THE UNITED STATES is beginning to exude confidence that its military campaign against the Taliban-Osama axis in Afghanistan is producing the desired results. On the diplomatic front, the U.S. Secretary of State, Gen. Colin Powell, has indicated that the anti-Taliban factions might meet soon at a neutral venue, possibly in Europe, to try and form an interim government as the first step in the wake of the Taliban's collapse in Kabul, the Afghan capital. The idea, as being canvassed by the U.S. and its allies, is that the proposed post-Taliban arrangement, a transitional set-up at best, would in due course pave the way for a government with the traditional Afghan characteristics of multi-ethnicity and multi-culturalism. While the West is keen to appear entirely neutral as regards this process, the fact remains that the U.S. cannot but seek to dictate the course of events, either gently if possible or indeed bluntly if necessary. It is, therefore, quite immaterial at this stage whether the anti- Taliban Northern Alliance had in fact made an autonomous move to take control of Kabul from the fleeing Taliban without an explicit American nod for the purpose. Washington's active interest in promoting a post-Taliban succession at this moment is the clearest sign yet that the U.S. is willing to let the internal dynamics of Afghanistan play out in a manner not detrimental to Washington's fundamental stakes in that hapless geopolitical arena. In a sense, the expanding boundaries of the territories under the writ of the motley anti-Taliban forces will narrow the terrain for the fugitive cover that might still be available to Osama bin Laden, the terrorist czar in the eyes of Washington and most of the world.
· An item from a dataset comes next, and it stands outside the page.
r2SCAN gives Li3LaPAs (P3m1) an average electron effective mass of 0.34 m₀. PBE predicts that Ni2PdCo2Fe5 (P4/mmm) (+0.75% [001] uniaxial strain) (remark: doubtful) has a strain energy per atom of 0.329 meV/atom. PBE predicts that Ag2SnPbI6 (P4/m) has a ρ of 4.940 g/cm^3, an average distance from each atom to its closest neighbor of 3.188 Å, a lattice parameter a of 8.538 Å, a unit cell dimension c of 6.008 Å and a mean distance between the silver site and the 8 closest atoms of 3.906 Å. PBEsol gives ordered Sn0.1Si0.4Ge0.5 (Cm) a minimum first-shell distance around Ge of 2.392 Å and a longest Ge–neighbour distance in the first coordination sphere of 2.623 Å.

No tears need be shed for the plight of either Osama or the Taliban. However, the persistent doubts about the actual whereabouts of both Osama and the Taliban's Mullah Omar should caution the U.S. against any hasty moves in regard to Afghanistan at this time. There is no point in hastening to conceptualise Afghanistan as a possible terror-free zone in the absence of actual or credible evidence that the Taliban-Osama axis has been broken to the point of both being neutralised as diabolical purveyors of terror. The latest word from the U.S. is that Osama is still suspected to be in hiding inside Afghanistan itself, given his status as persona non grata in any of the neighbouring countries. Acquiring unusual importance in this context are the somewhat coordinated efforts of the U.S. Air Force and the anti- Taliban Afghan fighters on the ground to try and oust the Taliban from its remaining hold-outs such as Kunduz town. The battle for Kandahar, the Taliban's seat of receding power, has not yet been decisively joined.

On the whole, however, it is right that the United Nations has lost no time to turn the spotlight on the political future of Afghanistan even before the Taliban's death knell has been fully sounded. The concerns of Pakistan, for long the Taliban's guide and benefactor, will clearly need to be addressed in the context of Islamabad's recent disavowal of that group as also the overall Pakistani clamour for stability in Afghanistan. The U.S. National Security Adviser, Dr. Condoleezza Rice, has now indicated a policy compulsion that Afghanistan's ``neighbours and near neighbours'' should in some way or other be associated with the delineation of a post-Taliban dispensation. This makes sense and should please India which wants a new and friendly Afghan order.